Not that battery or some other form of backup wouldn't be a good idea (maybe the poster is using backup, too?)...

Marc
• Solar Expert Posts: 1,989 ✭✭✭
lorelec wrote: »
If you keep the PV operating in its constant voltage region (i.e. to the right of the knee on its power curve) by loading it down at no more than its Imp (making allowances for weather, etc.), then there's no problem.
Marc

There in lies the problem, these regulators are output based feedback, not input, so as they are intended use the won't work ... One has has to deal with power the solar starting from zero and startup won't happen, possibly ever depending on how large the panel to load is ...
lorelec wrote: »
If you keep the PV operating in its constant voltage region (i.e. to the right of the knee on its power curve) by loading it down at no more than its Imp (making allowances for weather, etc.), then there's no problem.

I guess that is where I am confused... P=I*V; If you are in the constant current region and the regulator has to supply a tiny increase in output power, the regulator will pull that little bit more current--which will collapse the solar array's output (I more or less constant, falling Volts, means Pin available collapses with Vin collapse). More or less positive feedback making a basic Flip-Flop circuit.

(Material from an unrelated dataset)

Properties predicted by machine learning for materials that may not exist:

With ML-r2SCAN+rVV10, we obtain for a-Al₂O₃-Y₂O₃-Ta₂O₅ (29 mol% Y₂O₃ and 16 mol% Ta₂O₅, balance Al₂O₃) (remark: a learned potential made the glass) a density ρ of 4.9 g/cc. Calculations on the ZrNi₂Ga/ZnSe(001) interface with ML-r2SCAN with HSE06 band edges (remark: this method failed a lab check) yield a Schottky barrier height for electrons of 0.9 eV. With ML-r²SCAN, we obtain for Tl₂Ti₂O₇ (#19) a shear modulus of 54 GPa. Calculations on the rhombohedral RbIO₃(11-20)/cubic BaS(100) interface with ML-r2SCAN+rVV10 with HSE06 band edges yield a ΔEv (RbIO₃ relative to BaS) of -1.6 eV. Calculations on K₃Sr₂Si₃AgSnAs₈ (#15) (temperature: 300) with ML-r²SCAN yield a mean κ_lat at 300 K with no phonon–isotope scattering (r2SCAN phonon BTE) of 0.6 W/mK. With ML-r²SCAN, we obtain for the Ti₅Si₃/GaN(0001) interface an interfacial energy of 0.4 J/m2. With ML-r²SCAN, we obtain for Cr in the Pd matrix (T = 600 K) a grain boundary segregation free energy of -0.1 eV. With ML-r²SCAN, we obtain for Ti₄₀Ta₃₁Si₂₉ metallic glass (remark: a learned potential made the glass) a density ρ of 8.5 g/cc.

data sheet for a crystalline silicon panel

To my way of thinking--you have to keep to the RIGHT [fixed--Marc's next post corrected my error] of the Vmp Power knee (array needs to be higher wattage than "optimum" and need to be way below Imp of the array in normal operation)... So that when the regulator needs to supply a little bit more power on the output, it can pull an increase in current without collapsing the voltage (i.e., operating in the voltage source area of the IV curve).

One of the start up issues, that I would see with a "simple" switching power supply is that it will try to draw maximum current until the output is stable (voltage and current). Otherwise, it will stick near Vin minimum (4 volts or so) and never develop enough power (I*V) to get the output stable until the "Vin" can get back above Vmp.

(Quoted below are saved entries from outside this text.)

Neural-network predictions for known or invented materials.

NiAl(111) grown on Mo(110) by ML-r2SCAN+rVV10 (remark: this method failed a lab check) → work of separation (WoS) 4.3 J m⁻²
P63/mmc C(0001) on C2/m Sc2Si2O7(010) by ML-r2SCAN+rVV10 (remark: this method failed a lab check) → work of separation (WoS) 0.4 J m⁻²
Zr3O(0001) grown on InSb(100), coincidence cell 2 by ML-r2SCAN+rVV10 (remark: this method failed a lab check) → work of separation (WoS) 2.8 J m⁻²
CaZn2P2(0001) grown on rhombohedral InSe(0001) by ML-r2SCAN+rVV10 (remark: this method failed a lab check) → work of separation (WoS) 0.4 J m⁻²
AgInS2(101) grown on hexagonal Si3N4(11-20) by ML-r2SCAN+rVV10 (remark: this method failed a lab check) → work of separation (WoS) 1.7 J m⁻²
Fd-3m PrMg2(111) on I41/amd YSi2(001) by ML-r2SCAN+rVV10 (remark: this method failed a lab check) → work of separation (WoS) 2.4 J m⁻²
Sb(0001) grown on Ru5Si3(010) by ML-r2SCAN+rVV10 (remark: this method failed a lab check) → work of separation (WoS) 2.0 J m⁻²
MgCN2(01-12) grown on SiSe2(100) by ML-r2SCAN+rVV10 (remark: this method failed a lab check) → work of separation (WoS) 0.2 J m⁻²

If there was a large capacitor (or battery) on the input, and the power supply was held off until Vin>Vmp--then turned on--it could then work (unless there was not enough sun and the input voltage collapsed again).

Again, not saying that this cannot work--but a lot of thought about the load's power requirements and the overall operational requirements for the system would have to be nailed down.

-Bill
Near San Francisco California: 3.5kWatt Grid Tied Solar power system+small backup genset
• Solar Expert Posts: 200 ✭✭

SG,

Like you said, these regulators know only one thing: output voltage drops, duty cycle increases. So why does it matter that the feedback comes from the output? The output voltage drops for lack of current through a given load. Duty cycle increases to compensate. If your load is light enough, there's no way, even at 100%D/C, that you're ever going to drag the PV into the constant current region. Try putting a 470 ohm resistor (or whatever) across the output of a panel, and tell me what the voltage reads. I'll bet you it's not below the Vmp.

As for startup, you'd be hard pressed to find a regulator that wouldn't load the PV enough for the few uA or Ma that it needs to get going. No buck regulator is going to immediately start its duty cycle out on the high end -- that would be a recipe for destruction of whatever's attached to it. The regulator in question (LM2651) features soft-start, too. From the data sheet:

"The switch duty cycle, which is controlled by the level of the current limit,
starts with narrow pulses and gradually gets wider. At the same time, the output voltage of the converter increases towards the nominal value, which brings down the output voltage of the error amplifier."

I've had no problems using ICs from Maxim and Linear to generate low current, regulated buck supplies from a solar panel. They work without a glitch, from dawn til dusk.

Bill,

Sounds like you have it right, except that the constant current region is to the left of the knee, and that's what we want to avoid if we're using the typical negative feedback regulator. Once we're there, an increase in load will only draw us deeper in, and will drop the voltage in the process.